Lewis Mk 1 Light Machine Gun
|Title||Lewis Mk 1 Light Machine Gun|
|Place made||United Kingdom: England|
|Date made||c 1915|
|On display||Main building: First World War Gallery: Western Front 1916|
The Lewis light machine gun is a gas operated, air cooled, full automatic only weapon that fires from an open bolt. It has a fixed barrel surrounded by an aluminum radiator which is enclosed in a tubular barrel jacket. The barrel jacket is open at both ends. When the weapon is fired the muzzle blast causes the air to flow inside the jacket from rear to front, providing forced air cooling for the barrel. The operating action uses a rotating bolt which has four radial locking lugs located at the rear which lock into recesses in the receiver walls. The bolt is operated by a vertical stud which enters a helical cut made in the bolt body. The stud is located on the gas piston rod and runs beneath the barrel. A gas block is located at the muzzle which is concealed by the barrel jacket. A spiral clock like spring operates a gear wheel located in a semi circular hump below the receiver. This gear wheel engages a toothed rack machined on the underside of the gas piston and cycles the bolt when the Lewis gun is fired. The firing pin is fixed to a vertical stud located on the gas piston rod. The magazine is a flat pan design which holds the cartridges in two layers. The magazine is powered by the gun by two operating pawls which engage stamped ribs located on the outside of the magazine cover. The feed arms oscillates in the horizontal plane being powered by the vertical stud located at the rear of the bolt. With each cycle of the bolt mechanism, the magazine is rotated by one notch to feed the next cartridge into the ready position. Standard furniture for the Lewis light machine gun consists of a wooden pistol grip and a wooden buttstock. A folding, detachable bipod is clamped onto the front of the barrel jacket. An optional carry handle could also be installed near the center of gravity of the gun near the rear of the barrel jacket. The receiver top plate is marked around the rear aperture sight 'Manufactured by The Birmingham Small Arms Co England' (top) with 'for Armes Automatique Lewis Belgium' (below) and LEWIS AUTO GUN MOD 1914 PAT (near the magazine). The air cooled barrel is surrounded with a cast alloy finned jacket enclosed in a two piece tubular case painted khaki. The fore sight is part of the strap that holds the two piece outer case together. The peep from the rear aperture sight is missing and a bipod is not fitted to the weapon.

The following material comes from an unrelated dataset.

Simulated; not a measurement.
{"material": "amorphous SiO₂/largely crystalline HfO₂ with an oxide layer of 75% Zr and 25% Hg", "family": "dipole layers between amorphous silica and largely crystalline hafnia", "design": {"dopant": "Zr", "codopant": "Hg", "share": 25}, "added_cations_1e14_per_cm2": {"Hg": 1.81, "Zr": 5.44}, "method": "Learned potentials made this structure. NEP89 quenched the two films, and PET-MAD relaxed them, and then, with every mass set to 25 u, melted the middle of the stack at 5000 K, held it at 3200 K for 4.5 ps, cooled it to 1400 K in 9 ps and then to 100 K, and relaxed it. r²SCAN at 500 eV (PAW, Γ point, dipole correction) then relaxed it for up to 12 steps, towards 0.12 eV/Å. Atoms tagged 0 stayed where the potentials put them, and those tagged 2 moved as one body. The undoped stacks' and crystalline oxides' values were calculated beforehand in the DFT code, with the same PAW files. A threshold shift is the vacuum step of a blank, which is the same stack with a layer of HfO₂, less this stack's.", "check_against_measurements": "This method missed its check: for six elements, differences between mean shifts were 0.32 V off, where 0.25 was allowed and predicting no change gives 0.44. That supports a large change's direction, and not its size. The other quantities are unchecked. No measured shift was compared for Hg. No measured shift was compared for Zr.", "limits": "There is no silicon channel, gate metal or fixed charge, and the layer was put at the interface by hand. The potentials have no explicit long-range electrostatics. PET-MAD's energies favour large dipoles more than r²SCAN's do, so it probably exaggerates differences between layers. The slab's free faces can set its gap. The melt's height is fixed by an assumed volume for each oxide, which the added thickness mostly repeats.", "note": "This is one small glass. Its step scatters from glass to glass by 0.6 to 1.2 V, depending on the layer, so only the mean of many is a prediction. A state's shares are as the DFT code divides it among the atoms, and another division would give other shares.", "zero_of_the_shifts": "The blank only adds HfO₂ to HfO₂, which should shift nothing, yet its vacuum step lies 0.26 ± 0.05 V from that of the stack with no layer, for an unknown cause. So the zero of these shifts is unsure by about that much, and those from the blank were mostly more negative than the measured ones.", "threshold_shift_of_all_cells_V": {"mean": -0.465, "standard_error": 0.078, "cells": 104, "mean_from_the_stack_with_no_layer": -0.166}, "r2SCAN": {"vacuum_step_hafnia_less_silica_eV": -0.74, "slab_gap_eV": 3.319, "highest_filled_state_shares": {"Si": 0.0, "O": 0.94, "Hf": 0.05, "Hg": 0.0, "Zr": 0.01}, "lowest_empty_state_shares": {"Si": 0.03, "O": 0.53, "Hf": 0.03, "Hg": 0.33, "Zr": 0.09}, "threshold_shift_V": -0.886, "largest_force_left_eV_per_angstrom": 0.11, "dopants": {"Hg": {"effective_coordination_number": 2.21, "oxygen_bond_angstrom": 2.033, "share_of_its_oxygens_on_Si": 0.2, "share_of_its_oxygens_on_Hf": 0.4}, "Zr": {"effective_coordination_number": 5.03, "oxygen_bond_angstrom": 2.057, "share_of_its_oxygens_on_Si": 0.42, "share_of_its_oxygens_on_Hf": 0.58}}, "Si_O_Si_bridges": 42, "oxygens_on_one_Si": 12, "O_O_bonds": 0}, "structure_from_the_learned_potentials": {"cell_angstrom": [10.5, 10.5, 29.0], "elements": "Si Si O O Si O O Si O Si Si Si O O O O Si Si O O O O Si O O O O O Si O Si O O O O O Si O Si O Si O O O O O O O O O Si O Si Si Si Si O Si O O O O O Si Si O O O O O O Si O O O O O O Hf O O O O O Hf O O Hf O Hf O O Hf O O O Hf Hf O Hf Hf O O Hf O O O O Hf Hf O Hf Hf Hf O O O O Hf O O O O O O O Hf O Hf Hf O O Hf O O O O Hf Hf Hf O Hf O O O Hg O O Hg O Zr O Zr O Zr O O O Zr O O O Zr Zr O O", "tags": "1001111011100101110100101010010110101001110001111110100011100001001110101122122121122222211111211212222112122221212111122211111121222121212111221111111111111111111111", "positions_angstrom": [[2.299, 2.185, 16.493], [10.06, 7.42, 6.23], [2.42, 7.739, 7.368], [3.728, 7.597, 9.432], [9.827, 2.104, 13.396], [0.554, 3.314, 9.45], [6.228, 6.252, 9.237], [6.4, 3.985, 6.776], [6.876, 8.978, 11.755], [3.337, 2.052, 11.322], [7.88, 9.877, 10.788], [7.18, 6.887, 5.923], [9.618, 8.591, 7.282], [5.098, 9.795, 10.114], [2.889, 2.609, 8.292], [0.841, 9.467, 9.885], [0.941, 3.648, 11.002], [7.369, 5.101, 9.357], [6.654, 5.325, 5.834], [0.53, 5.195, 11.223], [2.307, 5.9, 5.572], [6.117, 7.909, 5.193], [4.756, 6.398, 9.903], [0.992, 3.598, 6.766], [4.218, 4.856, 9.762], [8.722, 7.001, 5.364], [10.084, 7.537, 11.285], [6.251, 1.048, 8.34], [8.091, 9.01, 7.646], [5.975, 3.848, 13.555], [3.432, 8.661, 8.218], [2.312, 0.953, 10.575], [10.461, 0.712, 13.893], [0.709, 1.144, 8.214], [6.982, 4.035, 10.514], [4.889, 4.062, 7.346], [9.612, 5.997, 11.147], [2.571, 5.163, 8.047], [4.986, 8.916, 5.818], [1.262, 9.197, 12.513], [1.654, 0.223, 9.248], [0.286, 2.82, 12.258], [0.806, 8.001, 5.326], [0.138, 6.085, 6.99], [6.625, 2.439, 6.195], [5.712, 10.483, 15.28], [7.129, 0.814, 10.706], [5.268, 9.759, 17.995], [10.175, 5.509, 15.204], [8.805, 5.779, 9.75], [2.751, 8.727, 13.118], [2.778, 10.134, 8.211], [0.161, 9.035, 11.293], [1.266, 2.675, 8.101], [3.678, 4.028, 8.412], [6.469, 0.862, 6.715], [5.126, 7.12, 11.337], [5.282, 8.746, 11.4], [7.782, 9.767, 18.314], [7.447, 4.266, 7.975], [7.717, 10.283, 6.659], [4.834, 8.659, 7.424], [3.55, 8.438, 5.131], [5.743, 0.803, 9.855], [1.484, 5.181, 6.821], [7.299, 7.582, 7.409], [2.537, 3.455, 11.098], [7.999, 9.328, 9.252], [8.379, 2.093, 12.689], [5.354, 0.035, 5.79], [4.118, 9.262, 12.428], [2.321, 7.546, 5.753], [2.496, 7.879, 20.147], [5.409, 4.325, 16.314], [3.611, 4.365, 23.818], [6.056, 7.859, 23.865], [7.78, 2.441, 18.181], [6.376, 6.107, 22.053], [7.492, 0.859, 22.333], [10.318, 4.314, 20.005], [3.655, 6.104, 21.857], [4.714, 1.919, 10.421], [7.753, 7.762, 20.027], [8.909, 9.607, 21.856], [7.493, 4.358, 22.339], [8.863, 7.859, 23.814], [3.61, 0.86, 23.808], [2.244, 7.856, 22.335], [6.051, 0.855, 23.858], [4.233, 6.012, 16.444], [5.115, 4.341, 19.714], [8.692, 5.436, 12.361], [9.176, 9.542, 19.784], [7.674, 7.464, 16.887], [8.857, 0.861, 23.81], [2.695, 4.377, 20.215], [4.143, 9.799, 16.187], [10.157, 6.107, 23.442], [5.28, 2.436, 18.176], [2.244, 4.358, 22.339], [4.909, 9.605, 23.437], [6.374, 2.609, 22.051], [1.129, 9.608, 22.055], [9.302, 5.91, 19.737], [1.331, 0.814, 16.416], [6.055, 4.354, 23.869], [0.089, 9.593, 18.263], [8.903, 2.612, 21.857], [4.906, 6.106, 23.445], [2.241, 0.859, 22.338], [3.654, 2.615, 21.859], [1.29, 7.881, 18.46], [7.496, 7.857, 22.339], [3.863, 2.687, 19.724], [1.125, 6.106, 22.048], [2.61, 2.25, 18.099], [5.006, 7.92, 19.867], [5.584, 6.181, 18.106], [9.163, 2.684, 19.732], [8.861, 4.365, 23.815], [3.657, 9.605, 21.853], [1.124, 2.608, 22.048], [2.447, 0.799, 20.198], [3.658, 1.753, 15.73], [4.99, 0.82, 20.072], [2.912, 6.341, 17.957], [1.117, 0.81, 18.643], [10.209, 0.87, 20.064], [10.156, 9.606, 23.444], [3.955, 6.035, 19.743], [0.806, 7.855, 23.865], [0.8, 0.859, 23.866], [4.906, 2.608, 23.444], [4.578, 7.907, 16.0], [0.804, 4.355, 23.865], [7.73, 0.902, 20.284], [3.613, 7.858, 23.807], [3.881, 9.612, 19.752], [10.155, 2.608, 23.442], [6.535, 8.05, 18.426], [10.405, 2.424, 18.025], [6.508, 0.895, 18.706], [6.38, 9.606, 22.045], [8.903, 6.109, 21.856], [9.494, 2.907, 14.79], [7.491, 9.662, 15.067], [3.431, 5.018, 14.853], [1.512, 3.479, 16.014], [1.3, 6.114, 14.112], [2.655, 9.508, 14.593], [6.499, 4.141, 18.106], [9.34, 9.974, 11.487], [4.363, 3.326, 14.484], [9.327, 8.828, 15.041], [9.506, 7.04, 16.323], [10.317, 7.804, 19.994], [10.445, 6.394, 18.003], [2.7, 9.618, 18.039], [0.643, 9.843, 15.155], [3.695, 2.107, 12.893], [2.762, 7.134, 13.168], [7.757, 4.434, 20.051], [9.986, 3.75, 16.475], [7.492, 3.823, 12.374], [0.891, 8.084, 16.293], [8.513, 4.87, 17.403]]}, "structure_after_r2SCAN": {"cell_angstrom": [10.5, 10.5, 29.0], "elements": "Si Si O O Si O O Si O Si Si Si O O O O Si Si O O O O Si O O O O O Si O Si O O O O O Si O Si O Si O O O O O O O O O Si O Si Si Si Si O Si O O O O O Si Si O O O O O O Si O O O O O O Hf O O O O O Hf O O Hf O Hf O O Hf O O O Hf Hf O Hf Hf O O Hf O O O O Hf Hf O Hf Hf Hf O O O O Hf O O O O O O O Hf O Hf Hf O O Hf O O O O Hf Hf Hf O Hf O O O Hg O O Hg O Zr O Zr O Zr O O O Zr O O O Zr Zr O O", "tags": "1001111011100101110100101010010110101001110001111110100011100001001110101122122121122222211111211212222112122221212111122211111121222121212111221111111111111111111111", "positions_angstrom": [[2.279, 1.923, 16.212], [10.06, 7.42, 6.23], [2.42, 7.739, 7.368], [3.713, 7.592, 9.438], [9.8, 2.092, 13.314], [0.525, 3.316, 9.423], [6.174, 6.229, 9.144], [6.4, 3.985, 6.776], [6.88, 8.969, 11.715], [3.275, 1.998, 11.253], [7.862, 9.899, 10.764], [7.18, 6.887, 5.923], [9.618, 8.591, 7.282], [5.129, 9.749, 10.02], [2.889, 2.609, 8.292], [0.815, 9.416, 9.822], [0.921, 3.669, 10.964], [7.339, 5.116, 9.337], [6.654, 5.325, 5.834], [0.509, 5.225, 11.131], [2.307, 5.9, 5.572], [6.117, 7.909, 5.193], [4.738, 6.374, 9.881], [0.992, 3.598, 6.766], [4.198, 4.834, 9.774], [8.722, 7.001, 5.364], [10.015, 7.545, 11.251], [6.251, 1.048, 8.34], [8.091, 9.01, 7.646], [5.89, 3.73, 13.363], [3.432, 8.661, 8.218], [2.233, 0.917, 10.544], [10.454, 0.689, 13.705], [0.709, 1.144, 8.214], [6.954, 4.048, 10.482], [4.889, 4.062, 7.346], [9.575, 6.004, 11.101], [2.571, 5.163, 8.047], [4.986, 8.916, 5.818], [1.224, 9.149, 12.452], [1.618, 0.192, 9.215], [0.253, 2.89, 12.227], [0.806, 8.001, 5.326], [0.138, 6.085, 6.99], [6.625, 2.439, 6.195], [5.768, 10.361, 15.088], [7.083, 0.819, 10.702], [5.259, 9.51, 17.71], [10.168, 5.346, 14.883], [8.766, 5.815, 9.703], [2.758, 8.598, 12.929], [2.778, 10.134, 8.211], [0.111, 9.023, 11.225], [1.266, 2.675, 8.101], [3.678, 4.028, 8.412], [6.469, 0.862, 6.715], [5.192, 7.077, 11.291], [5.307, 8.706, 11.308], [7.772, 9.513, 17.971], [7.447, 4.266, 7.975], [7.717, 10.283, 6.659], [4.834, 8.659, 7.424], [3.55, 8.438, 5.131], [5.715, 0.783, 9.83], [1.484, 5.181, 6.821], [7.299, 7.582, 7.409], [2.51, 3.43, 11.059], [7.997, 9.343, 9.236], [8.372, 2.062, 12.572], [5.354, 0.035, 5.79], [4.092, 9.216, 12.262], [2.321, 7.546, 5.753], [2.461, 7.603, 19.802], [5.34, 4.08, 16.048], [3.57, 4.082, 23.471], [6.015, 7.576, 23.519], [7.74, 2.172, 17.862], [6.335, 5.825, 21.706], [7.452, 0.577, 21.986], [10.278, 4.049, 19.628], [3.614, 5.821, 21.51], [4.643, 1.873, 10.343], [7.726, 7.488, 19.663], [8.869, 9.324, 21.51], [7.452, 4.076, 21.992], [8.823, 7.577, 23.467], [3.569, 0.577, 23.462], [2.203, 7.574, 21.988], [6.01, 0.572, 23.511], [4.265, 5.856, 16.143], [5.086, 4.094, 19.427], [8.666, 5.446, 12.312], [9.151, 9.246, 19.439], [7.684, 7.235, 16.527], [8.816, 0.579, 23.463], [2.661, 4.12, 19.851], [4.164, 9.646, 15.931], [10.117, 5.824, 23.096], [5.243, 2.187, 17.88], [2.204, 4.076, 21.993], [4.868, 9.322, 23.09], [6.334, 2.327, 21.704], [1.089, 9.325, 21.708], [9.244, 5.611, 19.307], [1.308, 0.575, 16.126], [6.014, 4.072, 23.522], [0.075, 9.316, 17.953], [8.862, 2.33, 21.51], [4.866, 5.823, 23.098], [2.2, 0.576, 21.991], [3.613, 2.332, 21.512], [1.284, 7.6, 18.105], [7.455, 7.574, 21.992], [3.832, 2.429, 19.407], [1.084, 5.824, 21.701], [2.564, 1.993, 17.814], [4.985, 7.658, 19.526], [5.593, 5.928, 17.792], [9.118, 2.403, 19.405], [8.821, 4.082, 23.468], [3.616, 9.322, 21.506], [1.083, 2.325, 21.701], [2.411, 0.508, 19.866], [3.662, 1.474, 15.508], [4.964, 0.559, 19.754], [2.913, 6.129, 17.606], [1.079, 0.539, 18.328], [10.165, 0.594, 19.727], [10.116, 9.324, 23.097], [3.928, 5.782, 19.423], [0.765, 7.572, 23.518], [0.759, 0.576, 23.52], [4.865, 2.325, 23.097], [4.622, 7.744, 15.701], [0.764, 4.072, 23.518], [7.696, 0.63, 19.944], [3.572, 7.575, 23.46], [3.86, 9.354, 19.43], [10.114, 2.325, 23.095], [6.516, 7.802, 18.08], [10.389, 2.189, 17.708], [6.479, 0.639, 18.385], [6.339, 9.323, 21.698], [8.862, 5.827, 21.51], [9.429, 2.832, 14.721], [7.519, 9.528, 14.775], [3.416, 4.927, 14.564], [1.571, 3.252, 15.701], [1.334, 5.939, 13.842], [2.694, 9.316, 14.406], [6.464, 3.878, 17.862], [9.331, 10.002, 11.43], [4.319, 3.179, 14.354], [9.336, 8.67, 14.625], [9.523, 6.927, 15.917], [10.276, 7.474, 19.577], [10.496, 6.071, 17.55], [2.695, 9.36, 17.706], [0.647, 9.684, 14.78], [3.615, 1.944, 12.805], [2.734, 7.017, 12.829], [7.703, 4.118, 19.762], [10.092, 3.703, 16.346], [7.49, 3.8, 12.328], [0.868, 7.936, 15.952], [8.492, 4.649, 17.313]]}, "run_times": ["melt and quench of 2 cells with the learned potential PET-MAD, 64 runs (166 atoms): 2,075 to 6,027 s each on 4 vCPUs (AMD EPYC, Intel Xeon).", "r²SCAN relaxation, 120 runs (166 atoms): 161 to 1,134 s each on 16 vCPUs (AMD EPYC, Intel Xeon).", "HSE06 single point, 3 runs (166 atoms): 475 to 554 s each on 16 vCPUs (AMD EPYC)."]}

The Lewis light machine gun was designed by Isaac N. Lewis who was a colonel in the United States Army. The first commercial Lewis guns were manufactured by the The British small arms manufacturer Birmingham Small Arms (BSA) Company and were initially supplied by Armes Automatiques Lewis SA which was a Belgium marketing company. At the outbreak of the First World War, BSA received orders for the mass production of Lewis guns in .303 calibre and produced over 15,000 thousand by 1918. The United States also produced Lewis guns in .30-06 calibre mainly for the United States Army Air Corps and for the United States Marine Corps. The Lewis gun saw extensive service with British and Australian forces during the First World War as a ground and aerial machine gun.